Pass by value of reference... (JS woes)

Pass an object to a function and change it inside the function. Hey, surprise, it’s changed at the call site, too. Okay, so we’re passing by reference. Now, do the same, but assign something else to it. This does not change the object at the call site. What the…?!

Did a little research, found out that they call this “pass by value of reference”. Now, I kind of understand the logic behind it, but… Hey, either be consistent or allow me to control how I want to pass things myself.

Oh well, make an explicit copy then. But hey, did you know that there’s no built-in way to create a deep copy of an array?

Am I being a stupid tourist or is JS just weird?

This is actually the norm in Python too, and a lot of languages. Even in C if you pass simple types you can’t change them without using a pointer.

I think the reason is it’s easier to reason about what’s happening in a piece of code if the function doesn’t change things without warning. When you pass in a variable as a parameter it’s expected that the function won’t break it, so unless the parameter is named with blah_out you don’t really know that it’s going to be modified and that can ruin your day.

The norm in JavaScript then seem to do either:

  1. Return the newly updated elements with a new object (which can be exploded).
  2. Accept an object, and modify it, but document this.

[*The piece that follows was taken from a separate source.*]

{"formula": "amorphous Si36N22C28H54 (SiCN:H, [H] = 39 at.%)", "case": "reaction Si-CH3 + NH3 → Si-NH2 + CH4 of one molecule with one Si-CH3 bond, at one 1.85 Å bond picked for a low product, with the attacked Si bonded to 2 N and 2 C, and the leaving C to 3 H and 1 Si at angles of 108°, 110° and 114° to the bond, in the product", "xc": "r2SCAN+rVV10", "remark": "the glass is a bond-switching model", "net atomic charge on the attacked Si (Bader) [e]": 3.05, "Bader effective charge of the N atom originating from the molecule [e]": -1.66}
{"formula": "porous organosilicate glass (SiCOH) with two methyl groups to three Si (modelled as Si27C18O45H54)", "case": "reaction Si-O + H2 → Si-H + H-O of one molecule with one Si-O bond, at one 1.62 Å bond picked for a low transition state, with the attacked Si bonded to 3 O and 1 C, and the leaving O to 2 Si at an angle of 136° to the bond, at the transition state", "xc": "r2SCAN+rVV10", "remark": "the glass is a bond-switching model", "net atomic charge on the attacked Si (Bader) [e]": 3.08, "Bader charge on the leaving O atom [e]": -1.56, "Bader charge of the molecule-derived attacking H [e]": -0.62, "net atomic charge of the transferred H from Bader analysis [e]": 0.60}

So you can write a function like this:

const myfunc = (a, b, c) => {
   // do stuff with a, b, c to make x, y, z
   return [x, y, z];
}

let [hair, eyes, blood] = myfunc('Brown', 'Blue', 'Red');

That will explode out the returned list and make those three variables. The object syntax also works:

const myfunc = (a, b, c) => {
   // do stuff with a, b, c to make x, y, z
   return {x, y, z};
}

let {hair, eyes, blood} = myfunc('Brown', 'Blue', 'Red');

The difference is that if you return an object then your variables must be named the same as the keys in the object. If you return a list then the assigned variables can be anything.

1 Like

Oh wow, it’s actually the same in Python. What tripped me up is the fact that you can have side effects inside objects, but reassignment does not propagate outside the function. I’ve done a lot of C++ lately and there it’s all kind of more logical. It’s also usually very clear whether something will be changed because you’ll only take a const reference as a parameter if not.

Anyway, thanks for the detailed explanation!